Turn it around Tuesday

I remember puberty....It was not pleasant. I was awkwardly, plump. Wore glasses, and didn't know it then, but I had Neurofibromatosis.

I was constantly made fun of and tormented during the most fragile times of my life. Fingers pointed, rocks thrown...

The constant moves made the issues even more difficult, because I had no friends, no roots, and no real place to call home.

I vowed, even as a adolescent to grow into the type of person, that would never treat anyone with the type of disrespect I had been shown. I knew I wanted to be a mother, and promised my future children, that I would do everything in my power to protect from from the cruelty I was experiencing.

But, now...that I am a mom. I see that it is impossible to protect your child from the outside world, and the meanness it can bring. All I can do, is teach my children to be strong and to stand up to what tries to bring them down.

Everyone, at some point deals with being made fun of. I remember one particular day in junior high....I was walking home from school, when some boys got behind me. "Why don't you look normal?" "You're so weird!" another boy said. I just remember walking faster and faster.....it didn't matter how fast I was going, they always seem to keep up. "Come on fatty, we're just having fun!" My face was red and hot.....It was a LONG walk home, and I wondered if they were going to follow me the entire way......One boy scooped up a rock and threw it at my back pack. The others laughed and began picking up rocks to throw at me. "Let's see if we can make her run!" Just as the boy said that, one big rock hit me in the head. I turned around and the boys ran away. The throbbing pain I felt as I walked home, pulsed through my entire body. I never wanted to back to school. I was done. I was embarrassed. I was mad. I was hurt.

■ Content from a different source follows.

DFT results

orthorhombic InGa7P2As6 [Cmm2], V_As⁰ defect (site 2 of 3), 32-atom supercell, elemental reference states / HSE06 (remark: doubtful: it includes the strain energy of another functional's geometry) / formation energy 3.10 eV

But I did go back....I faced those boys, and even today...I face people just like that, who throw rocks of criticism at me everyday. We can choose to face our battles....even though, some days--we want to run from them. I know the road is hard....scary. But running from what scares us leaves us heading in the wrong direction, leaving us lost.

One at a time, we can change the future ...by helping to teach others, that it's okay to be different...even okay to be "weird". In fact I THRIVE in knowing I am different.
I wish I had someone telling my 13/14 yr old self, that it was okay.....That I would be ok...but I am here now....hopefully changing the future for my children, so that they will NEVER have to endure the same kind of pain I did.